1. As English majors, we participate in ideology negotiation: the understanding of texts in light of shifting social and political realities (Khaghaninejad 94).

The attempt to understand literary texts is an active struggle (94). Because their meanings can never be truly fixed, literary analysis represents a process that can never be completed (92). With this dynamism comes the idea of reading as an intellectual activity with social and political responsibilities – not just a quest for knowledge for its own sake (93). As readers, we engage with the texts and circumstances of a particular writer, but are also asked to explain and articulate our own understanding of what the text might mean. In doing so, we bring our own ideologies, experiences, and circumstances to the texts (97). The English Department of Yale University summarizes this idea well: “In the writing of the past, we discover both its intimacy and its distance from us. In the writing of the present, we encounter the experiences of others at their most articulate, and most various” (Yale University, n.p.).

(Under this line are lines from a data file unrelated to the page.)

{"compound": "L12 TiZn3", "space_group": "Pm-3m", "method": "WC", "density of states within about 0.4 eV of the Fermi level [states/eV per atom]": 0.737}
{"compound": "TiCr₂Te₄", "space_group": "C2/m, No. 12", "method": "DFT-r2SCAN", "density of states within about 0.4 eV of the Fermi level [states/eV per atom]": 0.299, "spin polarisation near the Fermi level [%]": 91.85, "largest spin moment on one atom [μB]": 3.571}
{"compound": "GaAlCo₂Rh₂Mn₂", "space_group": "P4̄m2, No. 115", "system": "1/1 superlattice", "method": "DFT-PBEsol", "density of states within about 0.4 eV of the Fermi level [states/eV per atom]": 0.603, "spin polarisation near the Fermi level [%]": 68.93, "largest spin moment on one atom [μB]": 3.062, "magnetocrystalline anisotropy (positive for an easy axis) [meV/atom]": 0.002, "magnetocrystalline anisotropy per volume (positive for an easy axis) [MJ/m³]": 0.020, "orbital moment of the most magnetic element [μB]": 0.027}
{"compound": "LaAuIn3", "space_group": "I4mm", "method": "vdW-DF3-opt1", "density of states within about 0.4 eV of the Fermi level [states/eV per atom]": 0.332}
{"compound": "TiCo3", "space_group": "I4/mmm", "method": "DFT-PBEsol", "remark": "doubtful", "density of states within about 0.4 eV of the Fermi level [states/eV per atom]": 1.364, "spin polarisation near the Fermi level [%]": -7.23, "largest spin moment on one atom [μB]": 0.445}
{"compound": "NbTaN₂", "space_group": "Pmma, No. 51", "system": "1/1 superlattice", "method": "DFT-r2SCAN", "density of states within about 0.4 eV of the Fermi level [states/eV per atom]": 0.175}
{"compound": "GaAlMg₂Y₂La₂", "space_group": "P4mm, No. 99", "system": "1/1 superlattice", "method": "TASK", "density of states within about 0.4 eV of the Fermi level [states/eV per atom]": 0.546}
{"compound": "In₄AuAg", "space_group": "P6̄m2, No. 187", "system": "1/1 superlattice", "method": "DFT-HSE06", "density of states within about 0.4 eV of the Fermi level [states/eV per atom]": 0.282, "highest zone-centre vibration of the computed cell [cm⁻¹]": 152.0}
{"compound": "NaPoSe2", "space_group": "I41/amd", "method": "DFT-PBEsol", "density of states within about 0.4 eV of the Fermi level [states/eV per atom]": 0.220}
{"compound": "RuTaGe", "space_group": "Pnma, No. 62", "method": "HISS", "density of states within about 0.4 eV of the Fermi level [states/eV per atom]": 0.404}
{"compound": "MgTaPtAu", "space_group": "P4mm", "system": "1 + 1 superlattice", "method": "DFT-HSE06", "density of states within about 0.4 eV of the Fermi level [states/eV per atom]": 0.418}
{"compound": "AlMgGa₂Zn₄", "space_group": "C2/m, No. 12", "system": "1/1 superlattice", "method": "DFT-HSE06", "density of states within about 0.4 eV of the Fermi level [states/eV per atom]": 0.261}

2. As English majors, we train our minds to both respect and reconcile differences.

Texts, and what is written about them, are often contradictory. For this reason, by reading we train our minds to accommodate and harmonize competing urges (Aubury, n.p.). This reconciliation of ideas is all about bridging gaps: something we desperately need in politics today. In this way, reading novels and critical analyses serves as a blueprint for turning criticism into an engine of political change (n.p.). In their article “Place and Role of English Classical Literature in Modern Educational Discourse,” authors Natalya Zerkina et al. explain: “Gaining a broad view of society, through the eyes of another, fosters understanding, tolerance and empathy” (461). They note that these capacities cannot be underestimated in today’s multiracial, multiethnic, and multicultural society (461). 

Chalkboard on 2nd Laird
Photo of the Laird welcome chalkboard (photo by Cassidy Bins)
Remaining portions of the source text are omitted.